◆ **WORK TASK**
According to the pytask text below, why are there currently no different types of tasks?

◆ **SELECTED TEXT**
▶

Specify products of a task.

Parameters:: objects – Can be any valid Python object or an iterable of any Python objects. To be valid, it must be parsed by some hook implementation for the _pytask.hookspecs.pytask_collect_node() entry-point.

Tasks#

Task are currently represented by the following class:

class pytask.Task(*, base_name: str, path: Path, function: Callable[..., Any], depends_on: dict[str, MetaNode] = _Nothing.NOTHING, produces: dict[str, MetaNode] = _Nothing.NOTHING, markers: list[Mark] = _Nothing.NOTHING, kwargs: dict[str, Any] = _Nothing.NOTHING, report_sections: list[tuple[str, str, str]] = _Nothing.NOTHING, attributes: dict[Any, Any] = _Nothing.NOTHING)[source]#: The class for tasks which are Python functions.

Currently, there are no different types of tasks since changing the .function attribute with a custom callable proved to be sufficient.

◀

◆ **INPUT DATA**
▶

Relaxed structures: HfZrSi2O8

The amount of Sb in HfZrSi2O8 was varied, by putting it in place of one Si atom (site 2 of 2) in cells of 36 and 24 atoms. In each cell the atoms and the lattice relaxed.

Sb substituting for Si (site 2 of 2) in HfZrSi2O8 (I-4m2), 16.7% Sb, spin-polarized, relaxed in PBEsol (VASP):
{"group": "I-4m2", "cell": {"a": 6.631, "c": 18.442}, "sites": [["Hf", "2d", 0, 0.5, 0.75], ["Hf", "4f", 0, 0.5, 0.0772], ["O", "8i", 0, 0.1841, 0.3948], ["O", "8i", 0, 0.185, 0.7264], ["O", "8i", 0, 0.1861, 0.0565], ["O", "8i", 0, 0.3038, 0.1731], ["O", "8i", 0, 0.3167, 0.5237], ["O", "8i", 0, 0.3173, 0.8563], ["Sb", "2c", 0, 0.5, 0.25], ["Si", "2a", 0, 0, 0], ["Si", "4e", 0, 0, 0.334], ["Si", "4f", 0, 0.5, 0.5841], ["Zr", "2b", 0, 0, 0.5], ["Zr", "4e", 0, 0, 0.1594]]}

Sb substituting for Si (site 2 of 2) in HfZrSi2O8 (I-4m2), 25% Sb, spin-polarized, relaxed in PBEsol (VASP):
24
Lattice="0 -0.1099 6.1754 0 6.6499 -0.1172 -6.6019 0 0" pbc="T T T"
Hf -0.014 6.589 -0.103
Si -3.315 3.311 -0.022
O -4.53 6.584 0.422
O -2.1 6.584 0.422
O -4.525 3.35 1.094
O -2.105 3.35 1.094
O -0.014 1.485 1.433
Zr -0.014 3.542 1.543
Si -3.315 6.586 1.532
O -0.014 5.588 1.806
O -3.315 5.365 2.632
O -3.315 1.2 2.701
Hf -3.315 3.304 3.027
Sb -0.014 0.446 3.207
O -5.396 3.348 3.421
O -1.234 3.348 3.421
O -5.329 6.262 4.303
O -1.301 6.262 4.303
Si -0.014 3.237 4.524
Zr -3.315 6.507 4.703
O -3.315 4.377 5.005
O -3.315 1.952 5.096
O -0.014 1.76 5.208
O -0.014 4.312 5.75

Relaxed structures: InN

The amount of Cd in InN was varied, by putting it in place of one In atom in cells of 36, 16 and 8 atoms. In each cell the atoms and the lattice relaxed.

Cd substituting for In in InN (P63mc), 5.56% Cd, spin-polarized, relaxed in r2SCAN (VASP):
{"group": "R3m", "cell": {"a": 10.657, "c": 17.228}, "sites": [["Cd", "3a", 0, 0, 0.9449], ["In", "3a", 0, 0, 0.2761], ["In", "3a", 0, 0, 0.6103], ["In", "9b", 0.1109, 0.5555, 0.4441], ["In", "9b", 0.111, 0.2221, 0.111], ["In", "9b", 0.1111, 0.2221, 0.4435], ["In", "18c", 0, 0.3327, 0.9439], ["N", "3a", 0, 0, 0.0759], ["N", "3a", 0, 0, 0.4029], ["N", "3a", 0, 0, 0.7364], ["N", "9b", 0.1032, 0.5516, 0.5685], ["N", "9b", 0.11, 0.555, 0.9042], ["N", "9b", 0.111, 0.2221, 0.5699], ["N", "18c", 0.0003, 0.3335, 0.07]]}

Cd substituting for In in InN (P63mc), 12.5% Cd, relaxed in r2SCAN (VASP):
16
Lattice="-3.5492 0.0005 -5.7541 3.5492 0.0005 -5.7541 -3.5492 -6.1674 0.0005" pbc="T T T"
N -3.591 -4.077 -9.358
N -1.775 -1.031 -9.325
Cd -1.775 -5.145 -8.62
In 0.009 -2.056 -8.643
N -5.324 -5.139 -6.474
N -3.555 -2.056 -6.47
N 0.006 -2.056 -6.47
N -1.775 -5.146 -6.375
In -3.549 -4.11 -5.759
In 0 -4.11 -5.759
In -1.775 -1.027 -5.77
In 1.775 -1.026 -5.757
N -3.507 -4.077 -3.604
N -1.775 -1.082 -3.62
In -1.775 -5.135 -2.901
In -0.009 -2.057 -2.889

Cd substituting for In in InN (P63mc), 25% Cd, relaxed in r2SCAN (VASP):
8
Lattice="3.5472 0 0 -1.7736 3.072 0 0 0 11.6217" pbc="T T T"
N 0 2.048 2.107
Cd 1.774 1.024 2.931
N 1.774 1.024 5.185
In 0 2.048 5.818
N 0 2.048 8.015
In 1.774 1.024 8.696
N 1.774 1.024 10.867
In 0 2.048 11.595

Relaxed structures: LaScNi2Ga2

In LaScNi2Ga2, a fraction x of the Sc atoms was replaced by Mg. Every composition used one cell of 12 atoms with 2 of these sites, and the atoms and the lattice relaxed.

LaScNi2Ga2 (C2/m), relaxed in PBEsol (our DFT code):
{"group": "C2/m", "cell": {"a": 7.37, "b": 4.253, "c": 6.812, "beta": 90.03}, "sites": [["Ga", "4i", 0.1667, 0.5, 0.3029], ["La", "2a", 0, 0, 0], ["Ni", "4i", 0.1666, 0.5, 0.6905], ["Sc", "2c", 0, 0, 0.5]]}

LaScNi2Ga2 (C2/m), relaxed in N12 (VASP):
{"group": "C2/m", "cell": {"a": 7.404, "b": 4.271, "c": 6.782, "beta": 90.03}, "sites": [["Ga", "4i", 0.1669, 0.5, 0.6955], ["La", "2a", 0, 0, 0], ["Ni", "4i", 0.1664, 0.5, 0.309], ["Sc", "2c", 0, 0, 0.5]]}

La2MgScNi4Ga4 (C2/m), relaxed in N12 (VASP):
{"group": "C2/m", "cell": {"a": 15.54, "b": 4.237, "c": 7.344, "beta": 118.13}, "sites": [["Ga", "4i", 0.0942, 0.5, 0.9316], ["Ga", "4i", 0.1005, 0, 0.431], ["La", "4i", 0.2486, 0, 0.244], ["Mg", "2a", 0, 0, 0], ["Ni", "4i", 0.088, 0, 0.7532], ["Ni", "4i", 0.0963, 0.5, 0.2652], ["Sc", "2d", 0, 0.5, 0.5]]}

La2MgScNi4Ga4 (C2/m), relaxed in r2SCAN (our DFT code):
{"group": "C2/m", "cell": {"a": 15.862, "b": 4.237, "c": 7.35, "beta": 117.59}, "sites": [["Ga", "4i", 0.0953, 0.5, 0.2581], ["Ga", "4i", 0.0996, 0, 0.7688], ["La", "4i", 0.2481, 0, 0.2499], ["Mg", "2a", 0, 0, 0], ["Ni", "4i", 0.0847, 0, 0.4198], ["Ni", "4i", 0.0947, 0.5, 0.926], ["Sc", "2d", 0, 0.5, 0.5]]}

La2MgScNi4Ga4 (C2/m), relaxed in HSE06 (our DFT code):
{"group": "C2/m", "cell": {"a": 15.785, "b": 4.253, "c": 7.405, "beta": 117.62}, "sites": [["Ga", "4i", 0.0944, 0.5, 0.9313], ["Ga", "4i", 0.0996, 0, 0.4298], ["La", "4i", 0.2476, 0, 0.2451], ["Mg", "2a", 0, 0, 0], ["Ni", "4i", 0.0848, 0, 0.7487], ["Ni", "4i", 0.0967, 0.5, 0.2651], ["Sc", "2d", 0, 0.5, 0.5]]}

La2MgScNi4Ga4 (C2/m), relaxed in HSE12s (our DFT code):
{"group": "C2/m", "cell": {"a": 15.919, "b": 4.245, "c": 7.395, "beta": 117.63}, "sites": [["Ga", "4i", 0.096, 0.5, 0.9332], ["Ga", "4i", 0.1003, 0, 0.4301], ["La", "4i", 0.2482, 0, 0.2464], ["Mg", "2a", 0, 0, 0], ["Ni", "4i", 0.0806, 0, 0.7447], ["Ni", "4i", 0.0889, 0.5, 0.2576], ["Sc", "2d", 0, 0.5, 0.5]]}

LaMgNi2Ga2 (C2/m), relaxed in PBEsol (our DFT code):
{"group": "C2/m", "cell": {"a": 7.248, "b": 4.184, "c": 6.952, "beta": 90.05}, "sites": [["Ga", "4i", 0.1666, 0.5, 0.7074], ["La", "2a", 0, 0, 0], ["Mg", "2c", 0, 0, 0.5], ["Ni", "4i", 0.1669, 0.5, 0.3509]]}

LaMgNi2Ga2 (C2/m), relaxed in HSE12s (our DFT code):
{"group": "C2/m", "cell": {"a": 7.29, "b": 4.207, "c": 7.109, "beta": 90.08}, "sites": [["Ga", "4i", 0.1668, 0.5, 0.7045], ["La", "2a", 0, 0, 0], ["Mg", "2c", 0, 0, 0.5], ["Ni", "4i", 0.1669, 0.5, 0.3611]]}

◀

◆ **ANSWER SPACE**
Changing the .function attribute with a custom callable proved to be sufficient.